If it existed, that job would conflict with the way the IETF works.
No contributor to an IETF WG or mailing list is supposed be presenting
anything but personal opinions.  When Mr. Raymond writes here about
acceptable patent-license terms, his views get careful reading, but
not because he represents anyone but himself.

If the IETF were to make an exception and count votes on this issue,
then it should weight votes based on relevant open source, since
concerns about patents on parsing C matter less to the IETF than patents
on address prefix lookups and compression.  However, any kind of voting
would be bad.  More and larger (including commercial) organizations
would declare themselves champions of open source and demand votes in
proportion to their programmers, customers, or market shares.


> Cripes.  It'd be easier trying to serve a gang of baboons, sometimes...
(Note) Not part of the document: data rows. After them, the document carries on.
First-principles data

- O$_3$ adsorbed on α-cristobalite SiO$_2$(101) with 4.9 Si-CH$_3$ per nm², adsorbed without dissociation, 0.61/nm²: RPBE-D3//r2SCAN+rVV10 (remark: not checked against measurements; at best metastable, as a reacted form is lower in r2SCAN+rVV10) adsorption energy (negative if bound) -0.13 eV
- GaMe3 adsorbed on TiN(111), with a full layer of NH in the places of the next N, adsorbed without dissociation, 1.08/nm²: r2SCAN+rVV10 (remark: not checked against measurements; an idealized termination) adsorption energy (negative if bound) -0.61 eV
- H$_2$ on Mo(110) with one threefold-hollow O per two surface Mo atoms in a (2×1) arrangement, adsorbed without dissociation, 0.89/nm²: r2SCAN+rVV10 (remark: not checked against measurements) adsorption energy (negative if bound) -0.11 eV
- SiMe3(OH) adsorbed on amorphous Al2O3 with 7.2 OH per nm², adsorbed without dissociation, 0.90/nm²: rev-vdW-DF2//r2SCAN+rVV10 (remark: not checked against measurements; one small patch, and a learned potential made the glass; the surface is metastable, as it has a lower form) adsorption energy (negative if bound) -1.11 eV
- AlH2I adsorbed on Al-terminated γ-TiAl(110): rev-vdW-DF2 (remark: this method missed its lab check; a bond is so stretched that an adsorbate may be little more than its pieces) adsorption energy (negative if bound) -2.26 eV, formation energy (against Al(s), HI(g) and H2(g)) -2.32 eV
- SiClF$_3$/RhSi(011) (MnP-type, Si-terminated, axes b < a < c): rev-vdW-DF2 (remark: this method missed its lab check) adsorption energy (negative if bound) -0.30 eV, formation energy (against HF(g), SiH4(g), HCl(g) and H2(g)) -4.94 eV
- SiCl$_3$I* on Si-terminated TaSi$_2$(10$\bar{1}$2): rev-vdW-DF2 (remark: this method missed its lab check) adsorption energy (negative if bound) -0.49 eV, formation energy (against HCl(g), SiH4(g), HI(g) and H2(g)) -3.49 eV
- CO$_2$ adsorbed on the Ir(111) surface precovered with 3.9 × 10^14 C atoms/cm², cell cross-section 1.03 nm^2: optB88-vdW//rev-vdW-DF2 (remark: the same calculation in rev-vdW-DF2 missed its lab check on clean surfaces; the search may have missed a lower arrangement of the layer) adsorption energy (negative if bound) -0.26 eV, change in adsorption energy from the clean surface (positive if weaker) -0.03 eV
- H$_2$ adsorbed on the Ru(0001) surface precovered with 7.9 × 10^14 O atoms/cm², cell cross-section 1.02 nm^2: rev-vdW-DF2 (remark: this method missed its lab check on clean surfaces) adsorption energy (negative if bound) -0.33 eV
- CO adsorbed on Rh(111) with a precoverage of 4.0 CHC nm⁻², cell cross-section 1.01 nm^2: optB88-vdW//rev-vdW-DF2 (remark: the same calculation in rev-vdW-DF2 missed its lab check on clean surfaces; the surface itself rearranges) adsorption energy (negative if bound) -2.19 eV, change in adsorption energy from the clean surface (positive if weaker) -0.19 eV
- RuCp2 adsorbed on Al-terminated RuAl(100) precovered with 14.9 Al per nm², cell cross-section 1.61 nm^2: r2SCAN+rVV10//rev-vdW-DF2 (remark: the same calculation in rev-vdW-DF2 missed its lab check on clean surfaces; the layer is metastable) adsorption energy (negative if bound) -0.78 eV
- ZrCl4 adsorbed on a free monolayer of MoS2, coverage 0.72 per nm², intact: RPBE-D3//r2SCAN+rVV10 (remark: not checked against measurements) adsorption energy (negative if bound) -0.49 eV
- AlH(N(CH3)2)2 adsorbed on Al-terminated Al3Ta(110): rev-vdW-DF2 (remark: this method missed its lab check) adsorption energy (negative if bound) -3.03 eV, formation energy (against Al(s), CH4(g), NH3(g) and H2(g)) 0.62 eV
- AlHF$_2$* on Al/Co-terminated CoAl(110): RPBE//rev-vdW-DF2 (remark: the same calculation in rev-vdW-DF2 missed its lab check) adsorption energy (negative if bound) -2.07 eV, formation energy (against Al(s), HF(g) and H2(g)) -4.15 eV
- SiMe3(NMe2) adsorbed on bare rutile TiO2(110), adsorbed without dissociation, 0.87/nm²: HSE06-D3//r2SCAN+rVV10 (remark: not checked against measurements; depends on the slab's thickness) adsorption energy (negative if bound) -1.31 eV
- β-phase Si$_3$N$_4$(0001) with 6.0 OH and 6.0 NH per square nanometre and MoCl$_5$ adsorbed on it, adsorbed without dissociation, 0.67/nm²: r2SCAN+rVV10 (remark: not checked against measurements; the surface is metastable, as it has a lower form; a bond of the surface opens) adsorption energy (negative if bound) -1.49 eV
- dimethylaluminum chloride on Ge(100)(2×1) with one H on every dimer atom, adsorbed without dissociation, 0.78/nm²: rev-vdW-DF2//r2SCAN+rVV10 (remark: not checked against measurements; counts from the monomer, though the vapour can be largely dimers) adsorption energy (negative if bound) -0.60 eV
- SiH$_4$ adsorbate on dimerized Si$_{0.5}$Ge$_{0.5}$(100), 2×1 reconstruction, every dimer atom carrying exactly one Cl, adsorbed without dissociation, 0.82/nm²: r2SCAN+rVV10 (remark: not checked against measurements; one random arrangement of the alloy) adsorption energy (negative if bound) -0.14 eV
- pyrrole adsorbed on hydroxylated monoclinic HfO2(-111), with 2.3 terminal OH and 2.3 bridging OH per nm², adsorbed without dissociation, 0.76/nm²: RPBE-D3//r2SCAN+rVV10 (remark: not checked against measurements) adsorption energy (negative if bound) -0.92 eV
- CO adsorbate on the clean (110) surface of tantalum, adsorbed without dissociation, 0.81/nm²: rev-vdW-DF2 (remark: the same calculation in r2SCAN+rVV10 missed its lab check) adsorption energy (negative if bound) -2.90 eV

Many people besides baboons and refuseniks consider it unseemly to
demand gratitude for unwanted gifts, and not only because some political
activites are painfully obvious and familiar.  Being recognized as the
official spokesman for the open source community by the IETF would
help Mr. Raymond's efforts to get the world to believe the phrase "open
source community" is not silly nonsense like "netizen," that it has
spokesmen, and that he is one.


Vernon Schryver    vjs@xxxxxxxxxxxx


P.S. I don't entirely agree with Mr. Vixie's patent suggestion.
Requiring that WG participants make such disclosures would be very
nice in theory, but seems as realistic as the IETF simply declaring that
it has opted-out of the patent extortion game.  However, that's all
been said before more than once.


P.P.S. I think this started with concerns about quoting parts of RFCs.
Is there more fire than smoke there?